Thursday, 11 February 2016

It's Not That Dark, Mate...

When Nick Kent interviews Shane McGowan (The Dark Stuff) and describes the experience of The Pogues on tour with the increasingly addled singer, he doesn't make any qualitative judgments. It is accepted that McGowan is a gifted songwriter ('you've got a God-given talent') and even in the face of his band's frustration, he is the star of the show.

Nick Kent's compilation of articles is a clear-sighted meditation on the status of decadence in the rock world. At some point, the heroic levels of drug-taking, drinking and obnoxious egotism might have counted as 'revolutionary', but Kent is intelligent enough to recognise how predictable this trope became. McGowan is a late entry into the annals of rock'n'roll debauchery: his glory days were the late 1980s into the 1990s, and he was soon eclipsed by the aesthetics of electronic dance music. Everyone got to neck the pills in that revolution.


Yet rock criticism has never been about assessing the quality of the music. It might lend a bit of context to an album or concert tour, but it is more frequently about the personalities behind the art. There is nothing surprising in Kent's chat with McGowan - he admits as much - and it operates to emphasise the established version of the artist-as-alcoholic/hedonist.
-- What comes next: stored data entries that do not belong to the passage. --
Mo 9.451 5.458 8.668
Mo 12.595 5.46 8.671
Mo 15.743 5.46 8.686
Mo -1.575 8.181 8.675
Mo 1.578 8.181 8.679
Mo 4.73 8.183 8.678
Mo 7.878 8.181 8.678
Mo 11.025 8.182 8.675
Mo 14.175 8.183 8.672
Mo -6.298 10.906 8.684
Mo -3.149 10.91 8.67
Mo 0.002 10.91 8.668
Mo 3.154 10.911 8.677
Mo 6.302 10.906 8.692
Mo 9.453 10.903 8.701
Mo -4.724 13.64 8.685
Mo -1.572 13.641 8.667
Mo 1.577 13.642 8.67
Mo 4.73 13.643 8.694
Mo 7.883 13.625 8.735
Mo 11.029 13.624 8.722
Mo -9.447 16.365 8.729
S 6.325 1.82 10.23
S 9.452 1.82 10.217
S 12.577 1.825 10.228
S 7.884 4.548 10.221
S 11.02 4.55 10.218
S -1.596 4.572 10.248
S 4.745 4.559 10.238
S 14.157 4.562 10.231
S -3.156 7.285 10.226
S 0 7.282 10.232
S 3.156 7.284 10.232
S 6.305 7.274 10.227
S 9.453 7.269 10.223
S 12.6 7.275 10.221
S -4.717 9.996 10.223
S -1.572 10.004 10.218
S 1.574 10.004 10.222
S 4.72 9.996 10.231
S 7.873 9.985 10.24
S 11.036 9.985 10.235
S -6.276 12.707 10.243
S -3.139 12.727 10.221
S 0.001 12.73 10.216
S 3.142 12.729 10.227
S -4.69 15.455 10.238
S -1.563 15.458 10.218
S 1.565 15.459 10.22
S 4.692 15.463 10.241
S 3.196 1.825 10.266
S 15.704 1.837 10.264
S -0.012 1.851 10.285
S 1.593 4.572 10.253
S 6.282 12.707 10.252
S 9.46 12.697 10.267
S -7.815 15.437 10.28
S 7.82 15.453 10.29
Mo 18.848 0.081 11.884

A slab (Mo37S72, charge -1, net moment 3 μB), relaxed in r2SCAN+rVV10:
109
Lattice="19.0338 0 0 -9.5169 16.4837 0 0 0 19" pbc="T T F"
S -0.006 1.815 7.342
S 3.168 1.832 7.322
S 6.344 1.84 7.31
S 9.519 1.839 7.313
S 12.693 1.831 7.327
S 15.865 1.815 7.345
S -1.587 4.565 7.326
S 1.584 4.576 7.318
S 4.76 4.587 7.319
S 7.931 4.591 7.323
S 11.101 4.586 7.323
S 14.277 4.575 7.322
S -3.174 7.319 7.313
S 0 7.319 7.312
S 3.176 7.329 7.321
S 6.353 7.343 7.343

Although Kent is often a good writer, he works in a medium that has little interest in critiquing the art: at its worst, it is hagiography, at its best, it is a character study. And it rarely gets to grips with the context or nature of the art itself, unless Simon Reynolds has got a bit of time on his hands, as in Retromania.

Is this criticism as a process to maintain an accepted narrative?